5 Mar 2012

NZ leader denounces 'shameful' attack on war graves

8:15 pm on 5 March 2012

New Zealand's Prime Minister says the desecration of Commonwealth war graves in Libya is a shameful act of violence.

Libya has apologised after armed men smashed the graves of British and Italian soldiers killed during World War II.

Amateur video footage of the attack posted on the social networking site Facebook showed men kicking over headstones at the Commonwealth War Cemetery and using sledge hammers to smash a metal and stone cross at the weekend.

One man could be heard saying: "This is a grave of a Christian" as he uprooted a headstone.

The incident happened in the eastern city of Benghazi, near where British and Commonwealth troops fought heavy battles against German and Italian forces during World War II.

New Zealand's Ministry of Culture and Heritage says 11 New Zealanders are buried at the cemetery, but it is not yet known whether their graves have been damaged.

Mr Key says the attacks are distressing and if there is any damage to the New Zealand graves the Government would want to see them restored.

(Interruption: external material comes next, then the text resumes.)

DFT results

Crystal, Space group, Case, Method, Calculated band gap [eV]
orthorhombic ordered Sc0.5Ga0.5N, #59, on the lattice of ScInN2, GGA-PBE, 1.17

{"formula": "bare Cu(111) substrate", "case": "ordered monolayer of the sulfonic acid C4H10O3S (R-SO3H → RSO3* + ½ H2, R = butyl)", "xc": "optB88-vdW on rev-vdW-DF2 geometries", "remark": "this kind of calculation missed its lab check", "energetically most favorable coverage on a per-molecule basis (out of 3.64, 4.55 and 5.21) [molecules/nm²]": 4.55}
{"formula": "adsorbate-free monoclinic HfO2(-111) surface", "case": "ordered monolayer of the thiol C7H8S (R-SH → RS* + H*, R = benzyl, H* on a surface anion)", "xc": "optB88-vdW on rev-vdW-DF2 geometries", "remark": "this kind of calculation missed its lab check; at one density or more, protons moved, so the layer isn't quite the equation's product", "packing density with the lower energy per molecule (2.29 vs. 4.58) [molecules/nm²]": 2.29}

Watty McEwan, a New Zealand veteran of the North Africa campaign,

told Radio New Zealand's Checkpoint programme on Monday the people behind the attack are ignorant and must be punished.

"Have they caught the perpetrators and will they punish them the same as they would if they had desecrated one of their religious idols or graves of one of their Libyan heroes?

"They should punish them who have insulted our dead."

Mr McEwan says the soldiers' remains should be exhumed and shifted in the wake of the attack.

New Zealand Returned and Services Association national president Don McIver says surviving veterans of the campaign will be devastated by the incident.